DIRECTIONS FOR THIS TASK >> Scan the entries below line by line and state how many lines contain the string "parameter", giving only the number.

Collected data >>
Calculated properties

CaO, sheet by HSE -> calculated smallest direct gap 3.585 eV
4H-silicon carbide, initial space group P63mc, form 1 by HSE06@PBE -> calculated smallest direct gap 4.400 eV; vs measured: SiC (cubic, F-43m): smallest direct gap 6.0 eV (300 K)
monoclinic ordered Mg0.5Cd0.25Zn0.25O (space group Pm), [001]–[010] shear strain: +1.12% by r²SCAN -> strain energy per atom 0.151 meV per atom, stress in shear 0.338 GPa
monoclinic LaLuNbO8Ta (space group P2) by PBE0@PBE -> calculated smallest direct gap 6.457 eV
trigonal Co2Ir (space group P3m1) by GGA-PBE -> lattice parameter a 2.644 angstrom, unit-cell parameter c 12.29 angstrom, ρ_calc 13.84 g cm⁻³, mean nearest-neighbour distance 2.528 angstrom, shortest bond length from Ir to its first coordination sphere 2.588 angstrom, maximum first-shell bond length around iridium 2.644 angstrom
rhombohedral BiLi4Nb2O12Ta (space group R3), uniaxial [0001] strain of +3% by optB88-vdW -> electron band mass 2.38 mₑ
trigonal GeSSe (space group P3m1) by r²SCAN (remark: doubtful: it includes the strain energy of another functional's geometry) -> formation energy -0.2 eV atom⁻¹
rhombohedral MnS3Sb (space group R-3), -0.8% biaxial strain parallel to (0001) by rVV10 -> total magnetic moment per atom 0.0 μ_B/atom
RuAuGe2 (space group Pmn21) by PET-OMat-S (machine-learned potential) -> bulk modulus 126 GPa
cubic Fe (iron) (space group Fm-3m) by MACE-MPA-0 (machine-learned potential) -> volume per atom 10 Å3/atom; vs measured: volume 11.58 Å³/atom (diffraction)
YScInN3 (space group Cmmm) by rSCAN (remark: doubtful: it includes the strain energy of another functional's geometry) -> energy difference ΔE with respect to the I4mm ordered configuration 11.87 meV per atom
orthorhombic ordered LiGaSe0.5Te1.5 (space group Fmm2) by MACE-MPA-0 (machine-learned potential) (remark: without LO-TO splitting) -> ω_max(Γ) 228 1/cm
cubic AlCr4LiS8 (space group F-43m) by GGA-PBE -> total magnetic moment per atom 0.9 μ_B/atom
CoAu2InBi (space group P3m1) by r²SCAN (remark: doubtful: it includes the strain energy of another functional's geometry) -> formation energy 0.1 eV atom⁻¹
hexagonal AsCdTb (space group P-6m2) by LDA (remark: doubtful) -> near-Fermi-level density of states (DOS, window half-width ≈ 0.2 eV) 1.958 states/eV per atom
monoclinic CN5Ti6 (space group C2/m) by r²SCAN -> volume per atom 10 Å3/atom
PbSb4Te7 (space group P-3m1) by LDA -> calculated electronic gap between occupied and empty levels 0.019 eV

Calculations on BaSrHf2O6 in Cmmm (-1.5% uniaxial strain along [100]) with AM05 yield a computed electronic band gap of 3.56 eV.

With DFT (PBEsol), we obtain for AgAuTe in Fddd a unit cell dimension a of 10.00 Å, a b lattice parameter of 10.93 Å, a unit cell dimension c of 11.16 Å, a mass per unit volume of 9.411 g/cc and a mean nearest-neighbour distance of 2.660 Å.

DFT results

1. triclinic SnGe<sub>4</sub>Si (P1, No. 1), bismuth-for-tin substitution, 1 of 6 replaced: MACE-MPA-0 (machine-learned potential) substitution energy E<sub>sub</sub> 0.5 eV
* Cu, (1 1 1) surface plane, 6.2 Å film: DFT (PBE) (remark: doubtful) density of states within about 0.2 eV of the Fermi level 0.350 states/eV per atom
* CoIrSi4 (space group R-3m), (11-20) surface plane, 7.8 Å film: DFT (PBE) density of states within about 0.2 eV of the Fermi level 0.515 states/eV per atom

{"formula": "zinc tin trioxide (ZnSnO3)", "sg": "C2/m, monoclinic", "case": "(001) slab, 17.6 Å film", "xc": "HSE06@PBE", "calculated lowest direct bandgap [eV]": 2.995, "experimental value": "bulk ZnSnO3 (R-3): band gap = 3.7 eV (powder, optical absorption)"}
{"formula": "MoTaTe4", "sg": "P-6m2, hexagonal", "case": "neutral tellurium monovacancy (next to 3 Mo), 24-atom cell, from the pure elements", "xc": "DFT-PBE", "remark": "doubtful: it includes the strain energy of another functional's geometry", "formation enthalpy [eV]": 2.77}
DFT results

compound & space group & observed & theory & atomic volume [Å³ per atom] \\
\hline
Sr(NO3)2 & Pa-3 & volume 13.29 Å³/atom (173 K, diffraction) & B3LYP & 13.8 \\
Ni12P7Yb2 & P-6 & volume 12.36 Å³/atom (diffraction) & r2SCAN+D3 & 11.9 \\
lithium metagermanate & Cmc21 & volume 10.66 Å³/atom (diffraction) & PBE0 & 10.6 \\
chalcopyrite copper aluminum selenide & - & volume 21.54 Å³/atom (diffraction) & r2SCAN+D3 & 21.3 \\
Ag2KS3Sb & P-1 & volume 24.70 Å³/atom (293 K, diffraction) & MS2 & 24.7 \\
rhodium triantimonide & Im-3 & volume 24.59 Å³/atom (diffraction) & RPBE & 26.3 \\
beta-strontium carbodiimide & - & volume 17.12 Å³/atom (293 K, diffraction) & HSE06+D3 & 16.8 \\
Au3Ho & Pmmn & volume 19.13 Å³/atom (diffraction) & vdW-DF3-opt2 & 19.4 \\
half-Heusler CoHfSb & - & - & r2SCAN+D3 & 18.0 \\
stannite Cu2ZnGeSe4 & I-42m & volume 21.73 Å³/atom (diffraction) & r2SCAN+D3 & 21.4 \\
Na2Ti2Sb2O & I4/mmm & volume 20.40 Å³/atom (diffraction) & r2SCAN+rVV10 & 20.2 \\
Sb2O3 & Fd-3m & volume 17.34 Å³/atom (diffraction) & PBE & 19.4 \\
half-Heusler MnNiSb & F-43m & volume 17.29 Å³/atom (diffraction) & revPBE & 17.6 \\
1T-vanadium(IV) selenide & P-3m1 & - & r²SCAN & 21.6 \\
cubanite (CuFe2S3) & Pnma & volume 18.68 Å³/atom (diffraction) & optB86b-vdW & 17.6 \\
rock-salt baria & - & - & HSEsol & 20.5 \\
1T-TiTe2 & P-3m1 & volume 26.76 Å³/atom (diffraction) & HSE06 & 29.3 \\
CdCs2Ge3S8 & P212121 & volume 28.32 Å³/atom (293 K, diffraction) & optB86b-vdW & 27.9 \\
hexagonal Mn5Si3 & P63/mcm & volume 12.44 Å³/atom (diffraction) & vdW-DF3-opt2 & 11.3 \\
Cr5Ge3 & I4/mcm & - & rVV10 & 13.1 \\
2H-tungsten(IV) selenide & - & volume 20.15 Å³/atom (diffraction) & revTPSS & 21.0 \\
HfMo2 & Fd-3m & volume 17.93 Å³/atom (diffraction) & RPBE & 18.4 \\
Cs2O12TeW3 & P63 & volume 16.03 Å³/atom (296 K, diffraction) & r2SCAN+rVV10 & 15.8 \\
monoclinic NaSbS2 & C2/c & NaSbS2 (P-1): volume 23.95 Å³/atom (diffraction) & optB88-vdW & 24.0 \\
Calculated properties

r²SCAN+rVV10 predicts that NaF in No. 84 has a net magnetic moment of 0.0 μB per atom.

r2SCAN predicts that Na5Si(PO4)3 in R32 has a net magnetic moment of 0.0 μB per atom.

r2SCAN predicts that GaZn2CuS4 in No. 111 has a net magnetic moment of 0.0 μB per atom.

r²SCAN+rVV10 predicts that Bi3SbBrCl3 in No. 12 has a net magnetic moment of 0.0 μB per atom.

r²SCAN+rVV10 gives Zn2NCl in No. 46 a net magnetic moment of 0.0 μB per atom.

r²SCAN+rVV10 predicts that SnLa3B in No. 221 has a net magnetic moment of 0.0 μB per atom.

r2SCAN predicts that Nb3As in No. 82 has a net magnetic moment of 0.0 μB per atom.

r²SCAN+rVV10 predicts that CsCl3 in No. 140 has a net magnetic moment of 0.0 μB per atom.

r2SCAN predicts that ZrMgAc2O6 in No. 14 has a net magnetic moment of 0.0 μB per atom.

r²SCAN+rVV10 predicts that CuSe in No. 129 has a net magnetic moment of 0.0 μB per atom.

r2SCAN gives ZrAuN2 in No. 194 (remark: the magnetic order is undecided) a net magnetic moment of 0.0 μB per atom.

r2SCAN predicts that RuTcCaP2 in No. 119 has a net magnetic moment of 0.0 μB per atom.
compound; symmetry; functional; result
NbV₃O₁₀; P2₁; HSE06; theoretical band-gap energy 3.07 eV
LiGaAlO2N; Cmc21; a calculation of effective masses (r2SCAN on HSE06's structure, without spin-orbit coupling); "conduction-band density of states effective mass 0.37 m0; hole density-of-states effective mass 2.42 m0; mean hole effective mass m_h* 0.90 m0; minimum energy separation to the next conduction band for states near the CBM 2.60 eV; electron effective mass in the lightest direction 0.35 m0; m*_e along the heaviest axis 0.42 m0"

Calculated properties

Ba2ZnOsO6 [Fm-3m]; r²SCAN; largest atomic magnetic moment 0.89 μB; magnetic polarization J 0.18 T; magnitude of the spin polarization at the Fermi level 100 %; energy of the lowest non-ferromagnetic order relative to the ferromagnetic state 23 meV per magnetic atom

cubic Ba₂Sr₂Au₃ (I2₁3, no. 199) / r2SCAN / incompressibility 28 GPa
monoclinic Th₂C₂Se (C2/c, no. 15) / r2SCAN / incompressibility 102 GPa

TASK ANSWER >> 2